When a robot perceives objects, it also absorbs different information about the objects.
Such as there is a ceiling and wall inside the room, and that which color is the wall of the room.

Moreover, with 3D models it can simulate the physical situation.
As it simulates the scenario, it can confirm that if it moves the battery outside of the room, the bomb moves with it as well.
So it can figure out that it should not just move the battery.

The purpose is to move only the battery outside of the room, leaving the bomb which is on top inside the room.

Here let’s break down the steps necessary for pursuing the goal.
First, the current situation is, there is a bomb on top of the wagon.

Next, what’s the situation surrounding the purpose?
There is the battery outside the room and inside the room lies the bomb.

If the bomb was not on the battery, all it needs to do is to move the battery and now battery is moved outside the room.
I’ll call this situation where the bomb is not on top of the wagon, an interval situation.

Next, we will compare the current situation and the interval situation.
The difference here is whether there is the bomb on top of the wagon or not.
Hence, all we need to do is to change the situation of the wagon with the bomb on top to the one where it does not have the bomb on top.
In order to change the situation, we need to move the bomb from the wagon to somewhere else.
To move the objects, a robot can use its arm.
Once it uses its arm to move robots the bomb from the top of the wagon to outside, it creates the interval situation. Now we are able to bring only the wagon outside the room.
As long as we have it simulated, all we need to do is to execute actions accordingly.

How’s that sound?
No problem, right?  

 

Hold on, where did the frame problem go? 

Well then, where did we manage to avoid the frame problem?
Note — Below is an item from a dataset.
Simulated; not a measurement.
{"formula": "TiNiSb", "space_group": "F-43m", "property": "shifts of the vibrations at Γ with pressure", "method": {"name": "harmonic modes at Γ, from force constants by displacements in r²SCAN, in cells with 2% less and more volume, with the shape and atoms relaxed, in the same magnetic order", "program": "The DFT code, with our own scripts for the modes and their slopes", "known_error": "In our only test on a metal, Sb, the slope was nearly twice the measured one, while in 14 insulators without moments, half of 62 measured slopes, all under 10 cm⁻¹ per GPa, were met within 0.4."}, "notes": ["A Grüneisen parameter is −d ln ν/d ln V, and a slope is that times the frequency over the bulk modulus, both at zero pressure and 0 K.", "In our tests on 20 non-magnetic metals in r²SCAN, 1.5 times the k-points along each axis changed the highest line's Grüneisen parameter by 3% or less in 18, and by 10 and 14% in the other two.", "The magnetic order lowers the symmetry, and so splits some lines. Their means are given.", "In our tests, two codes' Grüneisen parameters differed by up to 0.15 for lines above 170 cm⁻¹, and mostly by up to 0.4 for those from 90 to 150, and none under 90 was compared.", "The k-points can move a metal's low modes far: in our tests a denser mesh raised one by half in one metal, and made a large imaginary one real in another.", "The values leave out spin–orbit coupling."], "caution": "Some of these results are doubtful; see the notes after them.", "values": {"highest_mode_slope_cm-1_per_GPa": 3.5, "highest_mode_gruneisen_parameter": 2.02, "least_gruneisen_parameter_of_modes_from_50_cm-1": 1.83, "modes": [{"frequency_cm-1": 211, "symmetry": "T2", "allowed_in": "Raman and infrared", "gruneisen_parameter": 1.83, "slope_cm-1_per_GPa": 3.0, "kinetic_energy_and_motion": "Sb 45%, Ni 42%; stretches Ni–Sb"}, {"frequency_cm-1": 227, "symmetry": "T2", "allowed_in": "Raman and infrared", "gruneisen_parameter": 2.02, "slope_cm-1_per_GPa": 3.5, "kinetic_energy_and_motion": "Ti 66%, Ni 32%"}], "bulk_modulus_GPa": 131}, "structure": {"cell": {"a": 5.917}, "sites": [["Ti", "4a", 0, 0, 0], ["Ni", "4c", 0.25, 0.25, 0.25], ["Sb", "4b", 0.5, 0.5, 0.5]], "relaxed_in": "r²SCAN", "starting_structure": "a measured one from the Crystallography Open Database"}, "ground_state": {"method": "r²SCAN", "program": "dft", "energy_above_hull_meV_per_atom": 52, "magnetic_order": "antiferromagnetic"}, "notes_on_the_results": {"notes": ["If it's really a metal, free electrons largely hide the infrared lines.", "A separate calculation of its harmonic spectrum, by frozen waves, found no imaginary mode at its own wavevectors.", "The remaining notes are on the crystal's structure and ground state.", "Learned potentials relaxed some other structures of this formula and put them higher, and DFT didn't calculate them, so one may still be lower.", "DFT often gives a metal weak moments that the real one lacks, so this one's may not be real."]}, "run_times": {"this_property": ["r²SCAN relaxation in a fixed cell, 5 runs (6 atoms, 864 k-points, spin-polarised): from 12 s (2 steps) to 17 s (3 steps) on 16 vCPUs (AMD EPYC), summing to 74 s.", "r²SCAN finite-difference Γ-point phonons with their ground state, 3 runs (6 atoms, 864 k-points, spin-polarised): 6.8 to 7.3 min each on 16 vCPUs (AMD EPYC), summing to 21 min.", "Together these used 5.9 vCPU-hours."]}}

The presumption in the frame problem was a problem like maze exploration.
A maze has different paths and only on the right path, one can reach the goal.

In a maze, maximum number of diversions to each path could be around two to three, so it is possible to calculate all paths available.
However in the real world, there are factors arise to the situation like the wall; and the wall has a factor of color, hardness, and more to illustrate.
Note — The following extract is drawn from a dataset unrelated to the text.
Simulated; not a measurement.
{"formula": "LaRhSi", "space_group": "Pnma", "property": "Bader charges", "method": {"name": "r²SCAN, with Bader's analysis of the density", "program": "our DFT code", "known_error": "In our tests on over 100 crystals, our DFT code's and VASP's mean charges of an element differed by 0.01 e in the median, and by about 0.3 e at most, in perchlorates, where our DFT code's match a calculation with all the electrons."}, "notes": ["A Bader charge is not an oxidation state: in a salt it's usually smaller, and in an alloy it also counts how the atoms share the space.", "Our own script averages the atoms' charges, and gives any maximum of the density on a bond between two like atoms of a non-metal or metalloid to those atoms.", "Electrons between the atoms, as in an electride, count as an atom's unless the density has a maximum there."], "structure": {"cell": {"a": 7.489, "b": 4.528, "c": 6.91}, "sites": [["La", "4c", 0.0193, 0.25, 0.1644], ["Rh", "4c", 0.3646, 0.25, 0.9214], ["Si", "4c", 0.186, 0.25, 0.6122]], "relaxed_in": "r²SCAN", "starting_structure": "a calculated one from the Open Quantum Materials Database"}, "values": {"mean_charges_e": {"La": 1.32, "Rh": -1.08, "Si": -0.24}, "mean_basin_volumes_Å3": {"La": 20.4, "Rh": 20.7, "Si": 17.4}}, "ground_state": {"method": "r²SCAN", "program": "our DFT code", "energy_above_hull_meV_per_atom": 77, "magnetic_order": "none"}, "notes_on_the_results": {"notes": ["The remaining notes are on the crystal's structure and ground state.", "The crystal lies 77 meV per atom above another structure of this formula, one from the Materials Project in space group P2_13."]}, "run_times": {"this_property": ["Our DFT code, r²SCAN single point with Bader charges (12 atoms, 400 k-points): 17 s on 16 vCPUs (Intel Xeon)."]}}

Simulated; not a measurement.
{"formula": "TaCoPd", "space_group": "Cmcm", "property": "altermagnetism and spin splitting", "method": {"name": "r²SCAN", "program": "dft", "known_error": "Its classing of a given order agreed with a second analysis for all 137 antiferromagnets in our tests, so it is as sure as the calculated order and structure."}, "notes": ["In the calculated order, spins are opposed in all of the Co–Co pairs at 2.66 Å and in none at 3.08 Å. The real crystal's pattern can be another.", "The values leave out spin–orbit coupling.", "The remaining notes are on the crystal's structure and ground state.", "r²SCAN puts the magnetic metals Cr, Fe and Co too low in energy beside many of their compounds, so one that has been made can seem unstable, most of all where that element is among its competing phases.", "r²SCAN can give a metal moments that are too large, or that the real one lacks, and can choose the wrong order."], "values": {"is_altermagnet": false, "largest_spin_moment_within_a_sphere_μB": 1.32}, "structure": {"cell": {"a": 3.082, "b": 13.057, "c": 4.269}, "sites": [["Ta", "4c", 0, 0.0939, 0.25], ["Co", "4c", 0, 0.4393, 0.25], ["Pd", "4c", 0, 0.7707, 0.25]], "relaxed_in": "r²SCAN", "starting_structure": "a calculated one from the Alexandria database"}, "ground_state": {"method": "r²SCAN", "program": "dft", "energy_above_hull_meV_per_atom": 14, "magnetic_order": "antiferromagnetic"}, "notes_on_the_results": {"notes": ["It isn't an altermagnet, since an inversion takes one spin's atoms to the other's, which makes the two spins' bands the same at every k-point. None of the orders that were searched is one."]}}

It will take infinite amount of time to go through all factors in the real world.
However, can you say that a maze exploration and a problem to retrieve a battery only from a room are the same kind of problem?

In a maze, all paths look exactly the same.
You don’t know which path is the correct one from its appearance.
You don’t know it until you actually go into the path and discover if it leads to a dead end or the goal.

Do you think we can only find out the right answer for the case of retrieving the battery only from the room by going through all possible options?
Can we figure out which one is important from its appearance?
For instance, between these cases: ”if I move the wagon, will the bomb move as well? ” and ”if I move the wagon, will the color of the wall change?“.
Which one is more important?

It should be obvious.
Whether the color of the wall changes or not is not important at all that it’s not worth researching.

“Humans know it immediately but for robots, we can’t know which is important and which isn’t ”

I see then, let’s replace the degree of importance to physical distance.
The closer to robots, the more important; and the farther from robots, the less important.
If we put it like that, robots too can easily figure out that  the bomb is important and the wall of the room is less important than the bomb.

In the real world, we can easily set the degree of importance unlike in a maze.
The important ones are inside the frame, and the less important ones are outside the frame.
If we differentiate the importance like this, we can easily avoid the frame problem.

John McCarthy pointed out that if we let AI robots operate in the real world, it will stop working as it starts thinking about possible scenarios.
However, it will only arise in special situations like in a maze, where all paths look identical and cannot be differentiated, and this will never happen in the real world.
This very unrealistic problem has been called as the biggest problem of AI we have to this day.

Why don’t we stop saying that the frame problem can never be solved?